We got to the top and walked around the treatment facility. I went up to the security guard and asked if we could go in to see the dam. Nothing ventured nothing gained, I thought. The guard told me that unfortunately it was closed to the public and we went on our way. As we were walking away a car came towards the gate to leave the facility. We were about to get into our car, and a man (who was in the car that left the facility) approached me saying he was the manager and given that we had driven so far (Our car still has Eastern Cape Plates) we could go in and have a look at the dam. We thanked him and drove into the reserve. The scenery is beautiful and it is really a shame that people cannot gain access on a permit.

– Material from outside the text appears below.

At the SevenNet-0 (machine-learned potential) level, FeCo2Si [P4/mmm] (remark: doubtful: it relaxed to a cell whose proportions differ from the given one's by over 8%) shows a volume of 10.8 Å^3/atom. At the PBEsol+U level, NdCu2BiO2Se2 [P4mm] shows a volume of 16.8 Å^3/atom. At the PET-OMat-S (machine-learned potential) level, Mo3Pt5 [Pmm2] shows a volume of 15.5 Å^3/atom. At the r²SCAN level, ordered Ga0.2Al0.8P0.4As0.6 [R3m] shows a volume of 21.9 Å^3/atom. According to PET-OMat-S (machine-learned potential), V2Mn3Al [P4/mmm] has a volume of 12.2 Å^3/atom. According to GGA-PBEsol, La3FeO6 [Cmc21] (ferromagnetic order) has a volume of 15.4 Å^3/atom. According to HSE, Ga4Al3In3P4Sb6 [Cm] has a volume of 26.9 Å^3/atom. At the GGA-PBEsol level, Ba2SrI6 [P-62m] shows a volume of 38.5 Å^3/atom.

When we got over the mountain and could see the dam it was rather shocking at how empty the dam is. With some Googling I found out it is currently at about 50% full. See the weekly report of dam levels, here. My wife, Lauren took the following pictures whilst we were at the dam.
I also found a 2010 report on the Steenbras Nature Reserve, here. There is an excerpt below.
An unused overnight facility consisting of a number of chalets and accompanying infrastructure exists near the Steenbras dam. The facility has been closed to the public for a number of years. There has been pressure placed on the City of Cape Town to re-open the facility and allow public access to this area. A variety of potential visitor use options do exist, however the impacts of these on the management of the water bodies as well as impact to the biodiversity and ecosystem functioning of the area will need to be considered. Much of the infrastructure requires upgrading. The maintenance and management of such a facility and associated infrastructure as well as the management of visitors and activities to the area, would have to be well considered prior to any implementation thereof.
I will be giving some more information about Steenbras Dam when I post further Striated Skies of Steenbras in the future. I would recommend a drive up to the Water treatment facility from Gordan’s Bay.